Selling a 60 year old bottle of fancypants booze
January 30, 2006 11:14 PM   Subscribe

My great-grandpa never opened his huge display bottle of Benedictine in a fancy wooden cradle. How can I find a buyer, or at least valuation, for this rarity?

So there's this BIG (2 quart?) bottle of Benedictine liqueur that my grandma bought as a gift for her dad, she figures about 60 years ago. It is an impressive item, cradled in a complex wooden rocking cradle, wrapped with a lead ribbon, with a red printed wax seal on the face. And while the lead ribbon has torn some of the neck label and come loose from the seal, and the cork sunk in the neck when I moved the bottle by car last week, the contents are untouched. There is a 72 cent tax stamp on the neck and labels on the back in French and Spanish, the latter referencing Guadalajara. My family lived in L.A., so this may have been a TJ treasure.

Dada Louie died in 1971 (I fondly recall his Donald Duck impressions and the Newton's cradle on his desk), and it went back to my grandma, who only recently discovered she likes the taste of Mudslides, but otherwise is dry. Now she says that she'd to sell the famous family bottle if it's a collector's item. It is certainly striking.

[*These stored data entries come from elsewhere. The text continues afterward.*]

# A comparison of methods: KSe5Br3N4O3 (part 2 of 2)

The nominal charges in KSe5Br3N4O3 are K +1, Se +4, Br -1, N -3 and O -2.

VASP's OUTCAR for polymorph S5, relaxed in r2SCAN+rVV10
  FREE ENERGIE OF THE ION-ELECTRON SYSTEM (eV)
  ---------------------------------------------------
  free  energy   TOTEN  =      -357.20160978 eV
  energy  without entropy=     -357.20160978  energy(sigma->0) =     -357.20160978
  in kB      -1.53470    -0.90744    -1.02191     0.14015    -0.13896     0.18203
  external pressure =       -1.15 kB  Pullay stress =        0.00 kB
 VOLUME and BASIS-vectors are now :
 -----------------------------------------------------------------------------
  energy-cutoff  :      600.00
  volume of cell :      801.85
      direct lattice vectors                 reciprocal lattice vectors
     7.140673917 -0.003088886  0.024224477     0.140099521 -0.042730326 -0.022166999
     3.222151696 10.568232597 -0.007313378     0.000135918  0.094562380 -0.028006999
     2.640425929  3.143861698 10.627697915    -0.000319245  0.000162471  0.094125009
  length of vectors
     7.140715675 11.048522764 11.393141728     0.148138896  0.098622787  0.094125690

VASP's OUTCAR for polymorph S6, relaxed in r2SCAN+D3(BJ)
  FREE ENERGIE OF THE ION-ELECTRON SYSTEM (eV)
  ---------------------------------------------------
  free  energy   TOTEN  =      -731.81464847 eV
  energy  without entropy=     -731.81464847  energy(sigma->0) =     -731.81464847
 Edisp (eV)   -4.96484
  in kB      -1.07034    -1.21866    -1.10066     0.01886    -0.02401     0.03077
  external pressure =       -1.13 kB  Pullay stress =        0.00 kB
 VOLUME and BASIS-vectors are now :
 -----------------------------------------------------------------------------
  energy-cutoff  :      600.00
  volume of cell :     1609.47
      direct lattice vectors                 reciprocal lattice vectors
     7.798150328 -0.002342239  0.001203818     0.128225590 -0.038665074 -0.010790238
     3.118585464 10.343231557 -0.003647228     0.000031897  0.096665425 -0.018547140
     2.832937813  3.827113618 19.951320120    -0.000007731  0.000020004  0.050119257
  length of vectors
     7.798150773 10.803148969 20.511643275     0.134362268  0.098428664  0.050119262

VASP's OUTCAR for polymorph S6, relaxed in r2SCAN+D4
  FREE ENERGIE OF THE ION-ELECTRON SYSTEM (eV)
  ---------------------------------------------------
  free  energy   TOTEN  =      -731.10679017 eV
  energy  without entropy=     -731.10679017  energy(sigma->0) =     -731.10679017
  Edisp (eV):   -4.20980
  in kB      -0.88700    -0.85806    -0.84147    -0.01696    -0.01029     0.00026
```
       1 -76.8552       2 -77.2904       3 -77.2807       4 -77.2074       5 -77.1100
       6 -77.1141       7 -77.2399       8 -76.7688       9 -76.6518      10 -77.1616
      11 -76.9929      12 -77.1653      13 -77.1865      14 -77.2755      15 -77.2406
      16 -77.3010      17 -77.3124      18 -77.2739      19 -76.8639      20 -77.2864
      21 -77.2070      22 -77.1495      23 -77.2709      24 -75.6060      25 -77.3182
      26 -77.2578      27 -77.2761      28 -77.1727      29 -77.1967      30 -77.1015
      31 -76.6940      32 -77.1781      33 -77.1738      34 -76.8288      35 -77.1123
      36 -77.0385      37 -77.2433      38 -76.9539      39 -77.1996      40 -77.2369
      41 -77.2618      42 -77.2828      43 -77.2289      44 -76.8319      45 -76.8462
      46 -75.6089      47 -75.5640      48 -77.2369      49 -77.2484      50 -76.8713
      51 -76.8289      52 -77.1179      53 -77.0785      54 -77.2246      55 -77.0141
      56 -76.9781      57 -77.1864      58 -77.0757      59 -77.1234      60 -76.9101
      61 -76.9294      62 -77.1974      63 -76.9272      64 -75.9771      65 -76.0328
      66 -75.9305      67 -77.2664      68 -77.1583      69 -77.2503      70 -77.2744
      71 -77.2080      72 -77.2406      73 -96.9564      74 -96.1677      75 -97.0986
      76 -97.1029      77 -97.0785      78 -96.4107      79 -96.1953      80 -97.0529
      81 -96.1409      82 -97.0635      83 -97.1133      84 -97.1126      85 -97.0733
      86 -97.0595      87 -96.9746      88 -96.4067      89 -96.3569      90 -97.0906
      91-159.8948      92-160.2565      93-160.3470      94-159.9029      95-160.0715
      96 -72.4636      97 -72.6279      98 -72.4333      99 -72.6257     100 -72.4282
     101 -72.3065
```

Here p = 0.000, and C = −0.228 V with a scatter of 0.167 V, so the correction is 0.000 − 0.6713 × (0.000)² + 0.6713 × (−1.000)² − (−1.000)(−0.228) − (−1)(0.000) = +0.443 eV. Charge −1 then relaxes by (−852.3532 + (0.443)) − (−852.5498 + (0.545)) = 0.10 eV. At these atoms the hole is spread widely enough to count as a band's, so the defect's own relaxation energy may be larger than this.

The level is the difference of the two formation energies, 14.38 − (13.78) = 0.60 eV above the valence band. A carrier spread out at the other charge's atoms, so the marked energies may be only bounds, with no band shape.

| The carrier comes from or goes to the | Zero-phonon line (eV) | Absorption (eV) | Emission (eV) | Width at 300 K (eV) |
|---|---|---|---|---|
| conduction band | 4.25 − 0.60 = 3.66 | 3.66 + 0.33 = 3.99 ± 0.13 or more | 3.66 − 0.10 = 3.56 ± 0.17 or less |  |
| valence band | 0.60 | 0.60 + 0.10 = 0.69 ± 0.17 or more | 0.60 − 0.33 = 0.26 ± 0.13 or less |  |

## Limits

Only two points fix each parabola, so a large change of structure is described roughly. No transition's strength was calculated, nor the rate at which it would pass without light, so these are where bands would lie and not how bright they would be. An absorption above the gap would be hidden by the crystal's own. The error bars leave out the cell's size and the functional. The Cr vacancy (−2/−3) and Cr vacancy (−1/−2) are left out, as one of the two states has partly filled orbitals.

# More states and competing phases in DFT: KH2Pb2AuO4

DFT here is VASP in r²SCAN+rVV10.

S4, as DFT relaxed it:
P21/c; a 8.874, b 5.091, c 16.665, α 90.0, β 121.6, γ 90.0
K 4e 0.814 0.740 0.414
H 4e 0.275 0.737 0.096
H 4e 0.492 0.910 0.240
Pb 4e 0.940 0.243 0.307
Pb 4e 0.298 0.741 0.945
Au 4e 0.636 0.772 0.154
O 4e 0.171 0.738 0.032
O 4e 0.509 0.234 0.285
O 4e 0.024 0.690 0.816
O 4e 0.772 0.692 0.587
K has 6 O at 2.67–3.12 Å; H has 1 O at 0.98 Å; Pb has 3 O at 2.25–2.37 Å; Au has 2 O at 2.02–2.04 Å.

The relaxation of S4 on the coarser k-mesh, printed by the script:
step   energy/eV  volume/Å³  force/(eV/Å)  pressure/GPa  cycles
   1  -838.80072    645.625        0.3985         1.147      12
   2  -838.79125    632.787        0.4037         1.683      13
   3   -838.8843    641.796        0.0481         0.047      12
   4  -838.88742     641.25        0.0087        -0.028      11

VASP's OSZICAR for S4, on the final 5×3×2 k-mesh:
       N       E                     dE             d eps       ncg     rms          rms(c)
DAV:   1    -0.839211588896E+03   -0.83921E+03   -0.77805E+00  8384   0.201E+01    0.378E+00
DAV:   2    -0.838899463856E+03    0.31213E+00   -0.11797E+00  8864   0.109E+01    0.392E+00
DAV:   3    -0.838898735518E+03    0.72834E-03   -0.28380E-01  9368   0.263E+00    0.355E+00
DAV:   4    -0.838929787943E+03   -0.31052E-01   -0.97465E-02  9320   0.332E+00    0.111E+00
DAV:   5    -0.838893281094E+03    0.36507E-01   -0.49943E-02  9264   0.277E+00    0.408E-01
DAV:   6    -0.838894451137E+03   -0.11700E-02   -0.26326E-02  9256   0.531E-01    0.306E-01
DAV:   7    -0.838894853613E+03   -0.40248E-03   -0.12518E-03  8776   0.235E-01    0.243E-01
DAV:   8    -0.838894580854E+03    0.27276E-03   -0.32053E-04  8456   0.200E-01    0.156E-01
DAV:   9    -0.838894389447E+03    0.19141E-03   -0.55851E-04  8400   0.173E-01    0.120E-01
DAV:  10    -0.838894269044E+03    0.12040E-03   -0.21068E-04  8032   0.930E-02    0.697E-02
DAV:  11    -0.838894230162E+03    0.38882E-04   -0.30037E-05  4856   0.452E-02    0.581E-02
DAV:  12    -0.838894210856E+03    0.19306E-04   -0.83056E-05  5440   0.325E-02    0.418E-02
DAV:  13    -0.838894190049E+03    0.20807E-04   -0.14286E-05  3912   0.494E-02    0.325E-02
DAV:  14    -0.838894174756E+03    0.15293E-04   -0.61400E-05  5032   0.578E-02    0.127E-02
DAV:  15    -0.838894181281E+03   -0.65246E-05   -0.68548E-05  4816   0.330E-02
   1 F= -.83889418E+03 E0= -.83889418E+03  d E =-.100651-132

S28, as DFT relaxed it:
P21; a 5.246, b 5.555, c 11.187, α 90.0, β 91.5, γ 90.0
K 2a 0.738 0.281 0.572
H 2a 0.670 0.042 0.381
H 2a 0.292 0.295 0.451
Pb 2a 0.271 0.267 0.190
Pb 2a 0.769 0.782 0.195
Au 2a 0.257 0.765 0.015
O 2a 0.403 0.266 0.384
O 2a 0.783 0.903 0.390
O 2a 0.798 0.362 0.812
O 2a 0.313 0.672 0.843
K has 7 O at 2.63–3.00 Å; H has 1 O at 0.98 Å; Pb has 3 O at 2.25–2.32 Å; Au has 2 O at 2.01–2.04 Å.

The relaxation of S28 on the coarser k-mesh, printed by the script:
step   energy/eV  volume/Å³  force/(eV/Å)  pressure/GPa  cycles
   1  -419.32117    329.353        0.4042          1.38      12
   2  -419.31906    322.799        0.4135         1.697      12
   3  -419.36297    328.793        0.2878          -0.3      13
   4  -419.28174    321.394        0.7543        -0.574      13
   5  -419.35095    324.457        0.2697         0.015      12
   6  -419.37104    325.625        0.1777         0.239      12
   7  -419.37249    325.218        0.1368         0.064      11
   8  -419.37489    325.715        0.0216          0.09      11
   9  -419.37513    325.955        0.0042         0.061      13

VASP's OSZICAR for S28, on the final 5×4×2 k-mesh:
       N       E                     dE             d eps       ncg     rms          rms(c)
DAV:   1    -0.419489562531E+03   -0.41949E+03   -0.35736E+00  6208   0.172E+01    0.238E+00
DAV:   2    -0.419373095860E+03    0.11647E+00   -0.46173E-01  7000   0.793E+00    0.287E+00
DAV:   3    -0.419375363219E+03   -0.22674E-02   -0.76610E-02  6952   0.181E+00    0.246E+00
DAV:   4    -0.419383482795E+03   -0.81196E-02   -0.30355E-02  6856   0.230E+00    0.556E-01
DAV:   5    -0.419374571165E+03    0.89116E-02   -0.18971E-02  7072   0.186E+00    0.259E-01
DAV:   6    -0.419374920334E+03   -0.34917E-03   -0.45393E-03  6768   0.338E-01    0.218E-01
DAV:   7    -0.419375023954E+03   -0.10362E-03   -0.17406E-04  6216   0.112E-01    0.175E-01
DAV:   8    -0.419374900015E+03    0.12394E-03   -0.29436E-04  6792   0.240E-01    0.674E-02
DAV:   9    -0.419374874895E+03    0.25120E-04   -0.91483E-05  5976   0.706E-02    0.357E-02
DAV:  10    -0.419374876573E+03   -0.16775E-05   -0.94463E-06  3592   0.228E-02
   1 F= -.41937488E+03 E0= -.41937488E+03  d E =-.101031E-30

S272, as DFT relaxed it:
P-1; a 5.010, b 5.872, c 10.580, α 97.6, β 90.0, γ 90.7
K 2i 0.250 0.739 0.449
H 2i 0.251 0.601 0.689
H 2i 0.250 0.290 0.497
Pb 2i 0.246 0.284 0.841
Pb 2i 0.253 0.212 0.227
Au 2i 0.249 0.835 0.981
O 2i 0.250 0.439 0.651
O 2i 0.250 0.161 0.428
O 2i 0.278 0.886 0.792
O 2i 0.217 0.821 0.174
K has 7 O at 2.52–3.01 Å; H has 1 O at 0.98 Å; Pb has 3 or 4 O at 2.19–2.77 Å; Au has 2 O at 2.07 Å.

The relaxation of S272 on the coarser k-mesh, printed by the script:
step   energy/eV  volume/Å³  force/(eV/Å)  pressure/GPa  cycles
   1  -419.28171    308.592        0.3958         1.362      14
   2  -419.27261    314.803        0.4021         0.721      13
   3  -419.33195    308.944        0.0562         0.014      13
   4  -419.33034    308.215        0.0623        -0.026      11
   5  -419.33181    308.534        0.0558        -0.079      12
   6  -419.33518    308.263        0.0619        -0.016      12
   7  -419.33592    308.237        0.0304         0.031      10
   8  -419.33669    308.479        0.0103        -0.038      11

VASP's OSZICAR for S272, on the final 5×4×2 k-mesh:
       N       E                     dE             d eps       ncg     rms          rms(c)
DAV:   1    -0.419508848697E+03   -0.41951E+03   -0.38799E+00  7816   0.191E+01    0.254E+00
DAV:   2    -0.419328175851E+03    0.18067E+00   -0.60770E-01  8488   0.992E+00    0.301E+00
DAV:   3    -0.419330124617E+03   -0.19488E-02   -0.13247E-01  8832   0.247E+00    0.264E+00
DAV:   4    -0.419342033172E+03   -0.11909E-01   -0.40859E-02  8536   0.274E+00    0.634E-01
DAV:   5    -0.419328335995E+03    0.13697E-01   -0.23593E-02  8608   0.242E+00    0.238E-01
DAV:   6    -0.419328945952E+03   -0.60996E-03   -0.79578E-03  8248   0.415E-01    0.203E-01
DAV:   7    -0.419329075462E+03   -0.12951E-03   -0.29718E-04  8136   0.139E-01    0.186E-01
DAV:   8    -0.419329020421E+03    0.55041E-04   -0.39297E-05  6328   0.845E-02    0.154E-01
DAV:   9    -0.419328968037E+03    0.52384E-04   -0.21820E-04  9064   0.152E-01    0.122E-01
DAV:  10    -0.419328962191E+03    0.58463E-05   -0.18101E-05  4968   0.440E-02
   1 F= -.41932896E+03 E0= -.41932896E+03  d E =-.199624E-47

S12, as DFT relaxed it:
P1; a 4.775, b 8.784, c 15.236, α 92.1, β 90.5, γ 90.1
K 0.969 0.090 0.890
K 0.477 0.877 0.610
K 0.985 0.564 0.340
K 0.479 0.403 0.159
H 0.846 0.296 0.015
H 0.860 0.987 0.732
H 0.110 0.714 0.498
H 0.359 0.977 0.768
H 0.622 0.673 0.485
H 0.989 0.473 0.115
H 0.355 0.252 0.001
H 0.477 0.494 0.384
Pb 0.988 0.216 0.619
Pb 0.982 0.618 0.710
Pb 0.501 0.748 0.880
Pb 0.483 0.346 0.789
Pb 0.983 0.765 0.093
Pb 0.981 0.128 0.226
Pb 0.482 0.201 0.405
Pb 0.484 0.839 0.273
Au 0.008 0.517 0.933
Au 0.469 0.449 0.566
Au 0.970 0.960 0.435
Au 0.495 0.006 0.064
O 0.491 0.593 0.758
O 0.993 0.698 0.853
O 0.988 0.372 0.741
O 0.486 0.267 0.646
O 0.040 0.013 0.706
O 0.537 0.200 0.999
O 0.543 0.952 0.793
O 0.931 0.768 0.502
O 0.483 0.089 0.268
O 0.988 0.160 0.372
O 0.979 0.878 0.231
O 0.475 0.806 0.126
O 0.978 0.546 0.165
O 0.437 0.621 0.482
O 0.485 0.421 0.334
O 0.033 0.345 0.018
K has 5 or 6 O at 2.66–3.30 Å; H has 1 O at 0.98–0.99 Å; Pb has 4 O at 2.20–2.54 Å; Au has 2 O at 2.01–2.04 Å.

The relaxation of S12 on the coarser k-mesh, printed by the script:
step   energy/eV  volume/Å³  force/(eV/Å)  pressure/GPa  cycles
   1   -838.8559    642.077         0.436          1.17      14
   2  -838.84247    629.304        0.4417         1.688      16
   3  -838.92874    640.652        0.3206         -0.12      14
   4  -838.90631     637.18        0.2183        -0.174      16
   5  -838.93335    638.547        0.2108         0.019      12
   6  -838.93528    638.537        0.0393        -0.015      11

VASP's OSZICAR for S12, on the final 5×3×2 k-mesh:
       N       E                     dE             d eps       ncg     rms          rms(c)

Any pointers to dealers or eBay-type operations where weird old booze is welcome would be much appreciated. I did see the previous Ask Q about selling a bottle of Scotch, but that was a new bottle, and the consensus was to keep or drink it. Hey, we're thinking about it! But I suspect a new bottle of Benedictine would taste just as sweet to grandma and me, especially if it could finance scads of them.
posted by Scram to Food & Drink (5 answers total) 1 user marked this as a favorite
 
If the seal is loose and the cork just sank, you might be better off drinking it now, and enjoying the bottle as a display item. Although I can't imagine how long it would take to go through a jeraboam of Benedictine...That's a lot of Singapore Slings.
posted by BitterOldPunk at 12:03 AM on January 31, 2006


Well, you could expect to pay about $50 US for one litre of recent Benedictine, and I saw a 1945 bottle of rum listed here for about 400E. I suspect that it could be worth up to a grand or so. But you might want to ask them if they'd be interested in it.
posted by solid-one-love at 12:08 AM on January 31, 2006


Next time you're at your local family-run liquor store, ask them. Generally they've seen all kinds of this stuff over the years and have an idea of what it's worth, if not from owning it, from being asked by others.
posted by miniape at 6:21 AM on January 31, 2006


Try asking the folks at "What Is It Worth?" and see if they have an idea...
posted by jeanmari at 8:58 AM on January 31, 2006


Response by poster: Thanks for the suggestions. I've written to finestandrarest, and will try to snap some pix to send to What Is It Worth? as well. I did speak to a local liquor store owner, who speculated it might be worth $1500, and noted that even with the loose cork, the liqueur should taste the same today as when it was bottled... all the more reason to sell it as a rarity rather than consuming it.